I am a digital native. I grew up directly connected to technology. I remember getting a computer and internet and my dad's first cell phone (which  I remember setting up my first email address with Hotmail. I remember having a hard time figuring out what my email address should be. I remember my dad getting a new computer (that came with a demo of the original Sims) and my sister and I wanting to "paint," play solitaire and build houses on Sims on rainy afternoons.

Now, as a student, I use technology during the majority of my day... whether its in class, on campus, or at home. The technologies that I use are part of my childhood and my present day as well as my future, inevitably.

The Palfrey and Gasser reading, where I was introduced to the term "digital native" was powerful. It made me think about the many ways that the current technologies we have really do take over our lives, quickly becoming a way that people define us as people.

With that thought, I realized that we as a society place labels on people depending on the technology they utilize. An example, "He's an iPhone user, she has a Samsung." This classification can also be related to income and financial stability in the world. Citizens of other countries around the world probably cannot afford some of the technologies we have in the US, let alone have the electricity and networks to operate them properly and effectively.

Samantha Blackmon's (Cyber)Conspiracy Theories? African-American Students in the Computerized Writing Environment was also very interesting to me. I never thought I would be one to become interested in gender and racial studies, but this reading was very interesting to me for many reasons.
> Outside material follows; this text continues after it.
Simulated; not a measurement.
{"formula": "SrLuCuS3", "space_group": "Cmcm", "property": "point defect", "of": {"defect": "Mg on Lu's site"}, "method": {"name": "HSE06 supercell at one k-point, with the atoms held where r²SCAN left them after a search in PBEsol, and corrected for its size", "program": "VASP 6.6.1, with our DFT code for the band gap and the permittivities, and pydefect 0.10.1 for the correction"}, "notes": ["Charges from +1 to −1 were calculated, in a supercell of 60 atoms whose images lie 10.0 Å apart. There, at one mean-value k-point, away from Γ, VASP relaxed eight defect structures with PBEsol, and then, with r²SCAN, the best at each charge that the defect held. A relaxation stops, often at its first step in the second functional, once it is predicted to gain under 4 meV more in the first or 8 meV in the second, and that gain is counted. One that runs out of steps may have up to 50 meV left. The size correction (after Kumagai and Oba) uses a static permittivity of 11.7 to 17.7 by axis.", "Only the nearest neighbours are listed, so longer bonds may be left out.", "The remaining notes are on the crystal's structure and ground state.", "r²SCAN puts Cu's and Ag's filled d levels too high, so such a compound's gap is typically 0.6 to 1.1 eV too narrow, and can close."], "caution": "Some of these results are doubtful; see the notes after them.", "structure": {"cell": {"a": 3.889, "b": 12.977, "c": 10.01}, "sites": [["Sr", "4c", 0, 0.2518, 0.25], ["Lu", "4a", 0, 0, 0], ["Cu", "4c", 0, 0.5283, 0.25], ["S", "4c", 0, 0.9256, 0.25], ["S", "8f", 0, 0.3653, 0.5648]], "relaxed_in": "r²SCAN", "starting_structure": "a measured one from the Crystallography Open Database"}, "values": {"host_band_gap_eV": 2.27, "stable_charges": [0, -1], "transition_levels": [{"charges": "0/-1", "above_valence_band_eV": null, "below_conduction_band_eV": null}]}, "ground_state": {"method": "r²SCAN", "program": "our DFT code", "energy_above_hull_meV_per_atom": 0, "magnetic_order": "none"}, "notes_on_the_results": {"notes": ["VASP then ran HSE06 on two of the defect's structures and on the perfect cell, with the atoms held. Those are the states that were stable in r²SCAN or might become so, and the hybrid hasn't tested any other charge. The valence-band top is the perfect cell's highest level, moved by r²SCAN's step from its k-point to the true top, and the gap of 2.3 eV is HSE06's by our DFT code.", "A carrier is widely spread in the hybrid. In so small a cell its exchange with itself and the size correction then make its level too deep, so that isn't settled. In our tests such acceptors came out 0.15 to 0.35 eV deeper than measured.", "As the Fermi level rises through the gap, the defect's charge goes from 0 to −1. (0/−1) isn't settled, and came out 0.12 eV above the valence-band top and 2.14 eV below the conduction-band bottom. No positive state was found to be stable in the gap.", "Counting from the valence-band top, the study from r²SCAN's energies, in the same gap, has (0/−1) shallow, about 0.05 eV from the valence-band top by a hydrogen-like model.", "At a charge of −1, it has 6 S at 2.63 to 2.67 Å and 4 Cu at 3.22 Å, where Lu had 6 S at 2.69 Å and 4 Cu at 3.19 Å. At a charge of 0, with one unpaired electron, it has 6 S at 2.65 to 2.69 Å and 4 Cu at 3.21 Å, where Lu had 6 S at 2.69 Å and 4 Cu at 3.19 Å.", "At a charge of 0 a carrier has a wide orbital, which in so small a cell gains up to 0.10 eV too much by exchange with itself, so it may be bound that much less.", "The remaining notes are on the crystal's structure and ground state.", "An estimate puts this formula's other structure higher. It rests on a stored DFT result in our DFT code's r²SCAN+rVV10, shifted by a fit to the scale of our DFT code's r²SCAN. Only the shift depends on a structure that a learned potential relaxed."], "on_the_method": {"known_error": "Only two deep acceptors' levels were checked, which were 0.06 and 0.13 eV deeper than measured."}}, "run_times": {"this_property": ["Our DFT code, r²SCAN single point (12 atoms, 48 k-points): 11 s on 4 vCPUs (Intel Xeon).", "Our DFT code, HSE06 single point (12 atoms, 48 k-points): 44 s on 16 vCPUs (AMD EPYC).", "Our DFT code, r²SCAN single point with band energies (12 atoms, 96 k-points, bands at 4 k-points): 18 s on 4 vCPUs (Intel Xeon).", "Our DFT code, r²SCAN DFPT Γ-point phonons, permittivity and Born charges with their ground state (12 atoms, 81 k-points, further k-points of its own for the field's response): 51 s on 16 vCPUs (AMD EPYC).", "pydefect, finite-size charge corrections, 10 runs: 2 to 4 s each on 4 vCPUs, summing to 25 s.", "Its runs, timed or not, include those on the perfect crystal, and the semilocal search for the defect's structures."]}}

For the many students who Blackmon spoke with for her article, they all shared one common observance: minority students are both underrepresented and/or misrepresented online. Not all African-Americans are rappers or great at sports. Not all of them even like sports.

As far as internet usage, access and knowledge go, minority groups have less of each of them for a variety of reasons. If you do not have access to the internet, you cannot use it, thus you cannot gain knowledge of its many facets.  Its unfortunate. If, in an education setting, a student fails something because they do not know how to use the program, Blackmon points out that it is usually blamed on the student, when in reality we should all be looking at the cultural and social conventions that put up those road blocks for a minority student to try and hurdle over.

On a final note,  I liked Elspeth Stuckey's definition of literacy:
"Literacy, like communication, is a matter of access, a matter of opportunity, a matter of economic security - a total matter."

Thanks, Elspeth. I agree. Cool name, btw.